Mr Ayikoi Otoo told Abena Tabi, host of the KEY POINTS on TV3 Saturday March 6 that Mr Mahama had a bad case for which it was dismissed by the Supreme Court.
He explained that the burden of proof was on the petitioner and not the respondents.
“Nobody should say the cases was dismissed because the EC chair did nit mount the box,” he said adding that “You had a very bad.”
After the dismissal of the petition by the apex court on Thursday March 4, Mr Mahama said that the Supreme Court and Counsel for the 1st Respondent in the just-ended election petition hearing aided the Chair of the Electoral Commission (EC) Jean Mensa from accounting to the people of Ghana by evading cross examination.

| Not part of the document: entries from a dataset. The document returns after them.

crystal & space group & theory & remark & result & measured \\
\hline
rubidium triborate (RbB3O5) & P212121 & DD-r2SCANH with spin-orbit coupling & - & excess of the least direct gap over the band gap by DD-r2SCANH 0.01 eV & - \\
B3Ti2 & Cmcm & PBEsol & - & formation energy -1.03 eV/atom & - \\
P4S & Amm2 & r²SCAN & - & electronic permittivity 5.42; lowest optical vibration at Γ 47 cm⁻¹; highest vibration at Γ, with the longitudinal shift 481 cm⁻¹ & - \\
AlBiH2Rb2 & Imm2 & r²SCAN & - & formation energy -0.41 eV/atom & - \\
thallium bismuth selenide (TlBiSe2) & R-3m & r2SCAN+rVV10 & - & lowest optical vibration 44 cm⁻¹; highest vibration at Γ, with the longitudinal shift 160 cm⁻¹ & - \\
InAsO4·H2O & P-1 & r2SCAN+rVV10 & - & volume 10.7 Å³/atom & - \\
hexagonal ReB2 & P63/mmc & PBEsol & - & product of λ and the phonons' mean square energy 569 meV²; logarithmic mean energy of the phonons that couple 34.9 meV & - \\
Br2CSc2 & P-3m1 & r2SCAN+rVV10 & - & hole mass in the heaviest direction 12.41 mₑ; holes' distance to the next band at their edge 0.00 eV; electrons' least distance to the next band, among the states near their edge 2.87 eV; holes' least distance to the next band, among the states near their edge 0.00 eV; mean hole mass within the layers 0.78 mₑ & - \\
perovskite NNdO2Ti & - & r²SCAN & 4f moments left out & net magnetic moment 0.00 μB/atom & - \\
O6Pb2TaY & Fm-3m & r²SCAN & - & volume 14.7 Å³/atom & - \\
AuCaSb & P63mc & r²SCAN & - & volume 25.1 Å³/atom & AuCaSb (P63/mmc): volume = 23.85 Å³/atom (diffraction) \\
Ca2InN & Cmcm & r2SCAN+rVV10 & - & width of the hyperbolic range of photon energy 1.19 eV; chroma C* 4; lightness L* 72; redness a* 3; yellowness b* 3; least plasma energy over polarisations 0.55 eV & - \\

First-principles data

Ti3InN (space group Pm-3m) by r2SCAN+rVV10 => mean atomic volume 14.7 Å3/atom
RbGdHf2O6 (space group Cmc2_1, orthorhombic) by r²SCAN => formation energy per atom -3.47 eV/atom
ordered AgTa0.5Nb0.5O3 (space group R3, rhombohedral) by at 0 K, r2SCAN => largest linear electro-optic coefficient at constant strain 49.60 pm/V, clamped n³r along the optimal direction 717.6 pm/V, max. n³r^S/ε (ε parallel to the field) 10.50 pm/V
zinc blende BeSe, temperature: 500 by Boltzmann equation in r2SCAN+rVV10 => directionally averaged lattice thermal conductivity κL at 500 K from the r2SCAN phonon BTE 65.19 W/(m K), κ_lat along the lowest-conductivity axis (T = 500 K, BTE, r²SCAN) 65.19 W/(m K), ratio of maximum to minimum directional lattice thermal conductivity at 500 K from the Boltzmann transport equation with the r2SCAN functional 1.00, r2SCAN BTE mode-averaged phonon linewidth normalized by frequency at 500 K 0.46 %, fraction of the phonon thermal conductivity carried by interband tunneling at 500 K (r2SCAN BTE) 0.36 %
GeB5As4 (space group I-4) by r²SCAN => crystal density 5.17 g/cm^3, E_compound − E_competing phases 165 meV per atom, cohesion energy 4.61 eV/atom, DOS(EF) 0.18 per eV per atom
γ-In2Se3 (space group P61) by r2SCAN+rVV10 => r2SCAN phonon thermal conductivity in the a direction at 300 K from Boltzmann transport theory 1.28 W/(m K), r2SCAN lattice thermal conductivity κL in the b direction at 300 K from the phonon Boltzmann equation 1.28 W/(m K), c-axis κ_lat at 300 K from first-principles Boltzmann transport (r²SCAN) 1.24 W/(m K), κ-weighted median phonon MFP (r2SCAN, BTE, 300 K) 67.0 nm, average LTC at 300 K excluding isotope scattering, from r2SCAN Boltzmann transport calculations 1.28 W/(m K), Γ_4ph/Γ_total of heat-carrying phonons at 300 K (r2SCAN, BTE) 9.1 % [lab value: In2Se3 (α): thermal conductivity = 1.05 W/(m K) (300 K); In2Se3 (β, R-3m): thermal conductivity = 60 W/(m K) (in the basal plane, 35 nm thick layer, micro-Raman with FEA)]
VW2Se2S2 (space group P-1) by r2SCAN+rVV10 => mean atomic volume 17.7 Å3/atom
Ti3Ni2Al (space group Fd-3m, cubic) by GGA-PBEsol => magnetic moment 0.00 μB/atom
Au3TaTe4 (space group P-43m, cubic), temperature: 300 by r2SCAN+rVV10 => largest eigenvalue of κ_lat (r2SCAN, phonon BTE, T = 300 K) 1.82 W/(m K), average LTC at 300 K excluding isotope scattering, from r2SCAN Boltzmann transport calculations 1.83 W/(m K), Γ_4ph/Γ_total of heat-carrying phonons at 300 K (r2SCAN, BTE) 21.0 %, κ-weighted median phonon MFP (r2SCAN, BTE, 300 K) 90.3 nm, r2SCAN phonon thermal conductivity in the a direction at 300 K from Boltzmann transport theory 1.82 W/(m K), r2SCAN lattice thermal conductivity κL in the b direction at 300 K from the phonon Boltzmann equation 1.82 W/(m K)
MnSnSiO6 (space group P312, trigonal) by r2SCAN+U => crystal density 5.74 g/cm^3, E_compound − E_competing phases 49 meV per atom
PdSn4 (space group Ccce, orthorhombic) by r²SCAN => crystal density 8.00 g/cm^3, cohesion energy 3.58 eV/atom, DOS(EF) 0.316 per eV per atom
YSc2N3 (space group P-3m1, trigonal) by HSE => magnetic moment 0.00 μB/atom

Computed values

- bare Mo(110) surface, surface Mo atom (bonded to 10 Mo, and to O and N of the adsorbate; level with the adsorbate-free surface's top heavy atom) beside intact adsorbed NO, at a coverage of 0.89/nm²: PBEsol ΔSCF on r²SCAN+rVV10 geometries Mo 3d5/2 core-level binding energy (CLBE, Fermi-level reference, aligned to one measured peak) 228.02 eV, ΔEB(Mo 3d5/2) relative to the substrate line 0.12 eV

Mr Mahama said “Ghanaians will also remember this 2021 Election Petition for that profound moment when the Chairperson of the Electoral Commission opted to evade public scrutiny.

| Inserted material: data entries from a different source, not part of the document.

First-principles data

reaction MnH(CO)(g) → Mn(CO)(g) + H(g) / PBE0-D3(BJ)//ωB97X-D3(BJ) (remark: not checked against measurements; a ligand is only loosely held, with no true bond) / bond cleavage energy at 0 K: 2.61 eV
gas-phase reaction GeH3(NEtMe) → GeH2 + HNEtMe / ωB97M-V//PBE0-D3(BJ) (remark: not checked against measurements) / Δ‡H at 298 K (one step): 215.5 kJ mol⁻¹ / Gibbs activation energy of the one-step reaction at 298 K and 1 bar: 216 kJ mol⁻¹ / Gibbs activation energy of the one-step reaction at 500 K and 1 bar: 216 kJ mol⁻¹ / Gibbs activation energy of the one-step reaction at 700 K and 1 bar: 216 kJ mol⁻¹
reaction Ti(N(CH3)2)4* → Ti(N(CH3)2)3* + N(CH3)2* on Si-terminated C54-TiSi2(111) precovered with 8.8 Cl per nm², simulation cell of 1.82 nm² in the surface plane / RPBE//rev-vdW-DF2 (remark: the surface itself rearranges; an adsorbed state may be short-lived; only a state on top of the layer, and a chemisorbed one may have been missed; the layer rearranges into a higher form than its reference, and a lower one may exist; may include a further rebuilding of the surface; only an estimate, as no saddle converged; the reactant is unbound in this method, so this means little) / barrier height from the adsorbed reactant to the transition state: 2.20 eV
Ir(111) under a methylated silica monolayer that faces it with 4 metal-bound oxygens per Si8O12 cell, a model of a low-k dielectric / RPBE+D4 (remark: not checked against measurements; an idealized interface; its dispersion energy is unsure) / energy gained as the hydroxylated monolayer bonds to the metal and releases H2 (positive if favorable): 0.067 J/m²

Computed values

Compound & Symmetry & Case & Method & Remark & Volume [Å³/atom] & experiment \\
\hline
Re3S2Se2Te2 & P3m1 & - & rev-vdW-DF2 & - & 21.4 & - \\
NaTaO2 & P63/mmc & - & r2SCAN & - & 10.8 & - \\
AlB2-type ZrB2 & P6/mmm & - & r2SCAN & - & 10.3 & volume 10.18 Å³/atom (diffraction) \\
BaSrRhSn & R3m, no. 160 & - & PET-OMat-S (machine-learned potential) & - & 40.5 & - \\
In$_7$Te & Fm$\bar{3}$m, no. 225 & uniaxially strained by +1.6% along [111] & PBEsol & doubtful: the k-mesh, or the interpolation on it, may be too coarse & 26.9 & - \\
Ca2Au2Ga3Al & Cm & at 8 GPa & r2SCAN & - & 18.0 & - \\
BaLa2Nb2O9 & I4/mmm & +0.5% uniaxial strain along [100] & PET-MAD-S 1.6+D3(BJ) (machine-learned potential) & - & 13.9 & - \\
Pt$_7$Ge & Fm$\bar{3}$m, no. 225 & - & GFN1-xTB (tight binding) & - & 16.4 & - \\
MgPb$_2$ZnS$_4$ & I$\bar{4}$, no. 82 & - & PBEsol & - & 26.6 & - \\
CsIrF6 & R-3m & - & PBEsol & - & 18.3 & - \\
Sc6WO12 & R-3 & +1% uniaxial strain along [1-100] & MACE-MPA-0 (machine-learned potential) & - & 11.8 & unstrained Sc6WO12 (R-3): volume 11.64 Å³/atom (diffraction) \\
InGaAsSb & P3m1 & - & SevenNet-l3i5 (machine-learned potential) & - & 29.7 & - \\
ZnS & P6$_3$/mmc, no. 194 & - & PET-MAD-S 1.6 (machine-learned potential) & - & 19.3 & ZnS (16-layer polytype, P63mc): volume 19.78 Å³/atom (diffraction) \\
RuCoNiSi6 & Imm2 & at 3 GPa & PBEsol & - & 13.2 & - \\
ZnMgSe$_2$ & Pmc2$_1$, no. 26 & - & r2SCAN & - & 24.5 & - \\
In2HfBr2I4 & C2/m & -3% biaxial strain in the (100) plane & r2SCAN & - & 37.2 & - \\
CaYPd4Si2P2 & P4mm & +3% uniaxial strain along [110] & PET-OMat-S (machine-learned potential) & - & 17.2 & - \\
TiSnPt$_2$S$_8$ & C2/m, no. 12 & - & r2SCAN & - & 21.1 & - \\
Ag2BiGaSe4 & P-1 & C2/m order & r2SCAN & - & 22.5 & - \\
Ti2CoAl5 & P4/mmm & at 4.5 GPa & PBEsol & - & 14.0 & - \\
Ni$_3$ZnAg$_2$Cu$_9$ & Cm, no. 8 & - & PET-OMat-S (machine-learned potential) & - & 12.5 & - \\
C$_3$H$_6$Cl$_6$Si$_3$ & P$\bar{1}$, no. 2 & - & HSE06+D3(BJ) & - & 16.7 & volume 17.37 Å³/atom (293 K, diffraction) \\
Ti$_4$N$_3$SO & Cm, no. 8 & (001) biaxial strain, ε = -0.8% & r2SCAN & - & 11.7 & - \\
W8Pt & I4/mmm & - & EAM (force field) & - & 16.0 & - \\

“Everything was done in this trial to prevent the Commission from accounting to the people in whose name they hold office.

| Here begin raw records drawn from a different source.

When CaSr$_{4}$Si$_{2}$ in C2/m is calculated with r²SCAN, the mean atomic volume is 35 Å³ per atom.

When CoNbB in Pnma is calculated with r²SCAN, the volumetric mass density is 8.30 g/cm3, the energy relative to competing phases is 47 meV atom⁻¹, the cohesive energy of the solid is 6.30 eV per atom and the DOS(E$_{F}$) is 0.67 per eV per atom.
Calculated properties

When trigonal ordered SnSe1.25Te0.75 in #156 is calculated with rev-vdW-DF2, the formation energy per atom is -0.12 eV/atom.
When tetragonal Sc2ZnSb4 in #115 (under biaxial strain of -0.8% in the (001) plane) is calculated with PBEsol, the atomic volume is 23.2 Å³ per atom.
We ran optPBE-vdW on rhombohedral BeCd6Te7 in #146 and found that its formation energy per atom is -0.42 eV/atom.
When monoclinic C4OS5 in #7 (under 4 GPa) is calculated with HSE06+D3, the atomic volume is 15.3 Å³ per atom. When C4OS5 (Pc) at ambient pressure is measured, the volume is 18.66 Å³/atom (294 K, diffraction).
When Pd7Sb in Fm-3m is calculated with r2SCAN, the near-Fermi-level density of states (DOS, window half-width ≈ 0.2 eV) is 1.152 states/eV per atom.
When tetragonal Ni7GaAs2 in #139 is calculated with PBEsol+DMFT, the maximum long-time d-shell magnetic moment in the paramagnetic phase is 0.069 Bohr magnetons, the largest instantaneous d-electron local moment is 0.996 Bohr magnetons and the quasiparticle mass enhancement is 1.385.
We ran r2SCAN on tetragonal SnIn2Se2Te2 in #119 and found that its formation energy per atom is -0.34 eV/atom.
When tetragonal Ru2CoPt4Ag in #123 is calculated with HISS (remark: doubtful), the atomic volume is 15.2 Å³ per atom.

Computed values

| formula | symmetry | system | method | result | experiment |
|---|---|---|---|---|---|
| Ni4GeSi3 | R3 | -3% biaxial strain in the (10-10) plane | LDA | density of electronic states g(E) within roughly 0.2 eV on either side of the Fermi level 0.375 states/eV per atom | - |
| Cu2Sb2Se5 | - | sheet, -1% biaxial strain in its plane | PBE | density of electronic states g(E) within roughly 0.2 eV on either side of the Fermi level 0.613 states/eV per atom; strain energy 1.551 meV per atom; mean normal membrane stress (tension positive) -1.505 N/m | - |
| dolomite-type C2CdMgO6 | R-3 | (0001) in-plane biaxial strain of -1% | PET-MAD-S 1.6 (machine-learned potential) | strain energy 1.508 meV per atom; mean in-plane stress σ∥ (positive = tensile) -2.389 GPa | - |
| NbZrO4 | P-4m2 | - | MACE-MPA-0 (machine-learned potential) | heat of formation -2.95 eV/atom | - |
| B2NP | R3m | - | PET-OMat-S (machine-learned potential) | bulk modulus K 216 GPa | - |
| barium peroxide | Pnma | - | r2SCAN | calculated minimum direct band gap 4.069 eV | - |
| AgORb | I4/mmm | (001) in-plane biaxial strain of -1.5% | r2SCAN | cell parameter a 9.886 angstrom; unit-cell parameter c 5.853 angstrom; density 4.862 g cm⁻³; nearest-neighbor distance averaged over all atoms 2.289 angstrom; shortest O–neighbor distance in the first coordination shell 2.044 angstrom; maximum first-shell bond length around oxygen 2.044 angstrom | unstrained AgORb (I4/mmm): a = 10.025, c = 5.67 Å |
| FeCoPtNi | Pmmm | - | PBEsol | magnetic moment 1.39 μB/atom | FeCoPtNi (alloy, Fm-3m): saturation moment per atom = 1.452 μB (50 K, isothermal magnetization) |
| C4Hf3PSc2 | R3m | - | PBEsol | density of electronic states g(E) within roughly 0.2 eV on either side of the Fermi level 0.261 states/eV per atom | - |
| Al2Ga3InN6 | Cm | -1% [010] uniaxial strain | r2SCAN | average volume per atom 11.6 Å³/atom | - |
| PbSe2Zn | - | two-dimensional structure, in-plane strain: +1.5%, biaxial | LDA | lowest ω_opt(Γ) (< 0 if imaginary) 23.88 cm^-1 | - |
| SnSiS4 | P2/m | - | PBE+D3(BJ) | electron effective mass 0.30 m0 | - |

“Requests for Interrogatories were dismissed. A request to inspect documents in the possession of he Commission was turned down. The request for admission of facts was ignored.
“Worse still, she was aided by her counsel and the court to avoid explaining to the good people of Ghana from her own testimony, under oath in a properly constituted court of law, the errors she herself admits to have committed in the declaration of the 2020 Presidential election results.
“This is a clear stab in the heart of transparency and accountability to the sovereign people of Ghana. Whatever the reasons for not allowing Mrs. Jean Mensa to testify or answer any questions, it leaves an embarrassing stain, not only on our justice delivery system but also, on the nation’s electoral system, which has deepened the grave doubts harboured by many Ghanaians about the true outcome of the December 2020 Presidential Election.
“The motto of Ghana’s Electoral Commission is Transparency, Fairness and Integrity – principles the key actors clearly failed to live up to on this occasion. The refusal to account to Ghanaians, further, sets the worrying precedent – and I do really worry about this dangerous precedent – that may allow other heads of state institutions to adopt an approach of opacity and non-accountability in their work.
“Just because they can rely on unconvincing interpretations of our laws to shield them from scrutiny in the near future. I hope and pray that time will prove me wrong. There is a famous legal maxim brought into common use by Lord Chief Justice Hewart in 1924, that ‘Justice must not only be done but should manifestly and undoubtedly seen to be done’,”.